“My Bad”
“My bad,” the thirty-something father/coach/pitcher apologized to the t-ball hitter each time he threw a pitch that the child didn’t hit. The boys and girls were hitting wildly at anything, mostly too late. And I was thinking that little of it was the pitcher’s fault. In T-ball the hitters get to hit from the T if they don’t hit the three pitched balls. I think the father was trying to make them feel better by assuming too much responsibility. “My bad” is such a curious expression to me; I guess I’m too old for such an ungrammatical “mea culpa” to mean anything to me. My mistake, my bad, mea culpa, and I’m sorry all speak to a feeling of having done something wrong, probably coming from a feeling of guilt, but “my bad” communicates, more than the other apologies, a deep wrongness within oneself and a complete culpability for even existing. “My bad” goes against all that Jesus teaches about the love of God and how we are forgiven by God.
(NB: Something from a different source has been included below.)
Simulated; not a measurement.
{"formula": "Th2BeC2", "space_group": "I4/mmm", "property": "orbital make-up of the electronic states", "method": {"name": "r²SCAN, with Löwdin's projections of the states", "program": "our DFT code", "known_error": "In our tests on 61 crystals, our DFT code and VASP agreed within 0.05 eV on a centre and 1 point on a share nine times in ten, but another choice of orbitals often changes a share by 10 to 60% of itself, and typically moves a centre by 0.1 eV, or by 0.3 for an early metal's d and 0.7 for a metal's p."}, "notes": ["Our DFT code projects the states on free atoms' orbitals, made orthogonal by Löwdin's method, and our own script averages over energy, so counts and shares are approximate.", "A shell's centre is the mean energy of the middle 80% of its filled states, over all its element's atoms, and its marks are the means around their 10% and 90% points. Its count includes its share of the bonds, so a formally empty shell has one too.", "Energies are from the Fermi level, and states are counted down to −12 eV, or −17 for Th 6d and C 2p. A shell may have gaps between its marks, so its centre is a mean and needn't be a level. Weight in a distant band can pull a mark far out, and the centre too.", "Densities of states are of both spins, and are converged to about 5%, except beside narrow peaks and in dips. Those at the Fermi level are averaged over about 0.1 eV, so beside a steep edge they take in its tail.", "The rest of the states lies in shells that aren't named, such as most elements' outer s, or in no orbital, as between the atoms. Most metals' empty p shells aren't projected on, so their neighbours' counts and shares take in part of that weight.", "The d shell of Th is wide enough to take in part of the neighbours' states, so its weight in the filled states and at the Fermi level can be too high.", "The f shell of Th is empty in the free atom, so its count is mixed in from other states, and its weight in the filled states and at the Fermi level depends much on the projection.", "These states are calculated without spin–orbit coupling, which would split Th 5f and Th 6d."], "structure": {"cell": {"a": 3.82, "c": 11.723}, "sites": [["Th", "4e", 0, 0, 0.3555], ["Be", "2a", 0, 0, 0], ["C", "4e", 0, 0, 0.1492]], "relaxed_in": "r²SCAN", "starting_structure": "a calculated one, made by putting other elements into a structure from the Materials Project or the Crystallography Open Database and relaxing it with the learned potential PET-OMat"}, "values": {"filled_shells": {"Th 6d": {"electrons_per_atom": 2.4, "centre_eV": null, "lower_mark_eV": null, "upper_mark_eV": -0.6}, "Th 5f": {"electrons_per_atom": 0.5, "centre_eV": -1.9, "lower_mark_eV": -6.0, "upper_mark_eV": -0.2}, "C 2p": {"electrons_per_atom": 3.1, "centre_eV": -2.58, "lower_mark_eV": -4.1, "upper_mark_eV": -1.2}}, "states_at_the_fermi_level_per_eV_per_atom": 0.51, "mean_states_per_eV_per_atom_in_ranges_from_the_fermi_level": {"−1.5 to 0 eV": 0.39, "−0.3 to 0 eV": 0.46, "0 to 0.3 eV": 0.46, "0 to 1.5 eV": 0.41}, "shares_at_the_fermi_level_percent": {"Th 6d": 41, "Th 5f": 25, "C 2p": 14, "the rest": 20}, "states_at_the_fermi_level_per_eV_per_atom_of_its_element": {"Th 6d": 0.53, "Th 5f": 0.31, "C 2p": 0.17}}, "ground_state": {"method": "r²SCAN", "program": "our DFT code", "energy_above_hull_meV_per_atom": 0, "magnetic_order": "none"}, "notes_on_the_results": {"notes": ["Part of Th 6d lies far down, among the s bands, which pull its lower mark down to −8.4 eV, and can pull its centre too, which comes out at −2.89 eV, so neither is given as a value.", "Within 1.5 eV of the Fermi level the density of states, per eV and atom and averaged over about 0.1 eV, is highest (0.70) at the upper end of that range. Within 1.5 eV of the Fermi level it is lowest (0.26) at −0.90 eV."]}, "run_times": {"this_property": ["Our DFT code, r²SCAN single point with density of states (5 atoms, 10×10×10 k-mesh, 18×18×18 k-mesh for the density of states): 9 s on 16 vCPUs (Intel Xeon)."]}}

That feeling of unworthiness probably rings true for most of us who have been unable to feel the love of God that embraces us even in our brokenness. It may be the last thing to surrender as we give ourselves over to the ministrations and transformation of the Lord. It may reside in our deepest memories and feelings about ourselves, the last to go because we hold onto the “my bad” long after God has tried to shower us with love. Is it the original wound that comes with our birth into this world? Perhaps, the perfection of God makes us even more conscious of our own unworthiness by contrast.
There must be shame attached to it to, or it would be easier to let go of it. Shame lies at a deeper level of ourselves than plain old guilt and is more of a core feeling than guilt. Guilt is more about what we have done or failed to do. Shame shines a dark light on ourselves that reveals our deepest selves in a shattering way. So we try to protect that deep wound by never revealing it. I suspect that it’s unnatural for us to feel shame, that it is something we are taught by whoever abuses us—we are taught by the perpetrator who is forever protected by our feeling of shame to keep the secret. As children we just don’t understand that revealing the deed of the perpetrator would free us from the shame he/she so desperately wants to burden us with. That we bear the shame for his or her actions is the lie the perpetrator tells us and thereby wounds us with.
It was never our shame, but how were we as children to know that? God is the only one who can heal wounds like these, maybe all wounds. We can try to think our way out of them, we can try to cry our way out of them, but in reality only God can make this pain go away. We are forgiven, we are loved, we are cared for and held. All we need to do is to turn to him and give up these burdens to his loving care. That is the way to freedom and to feel love for ourselves.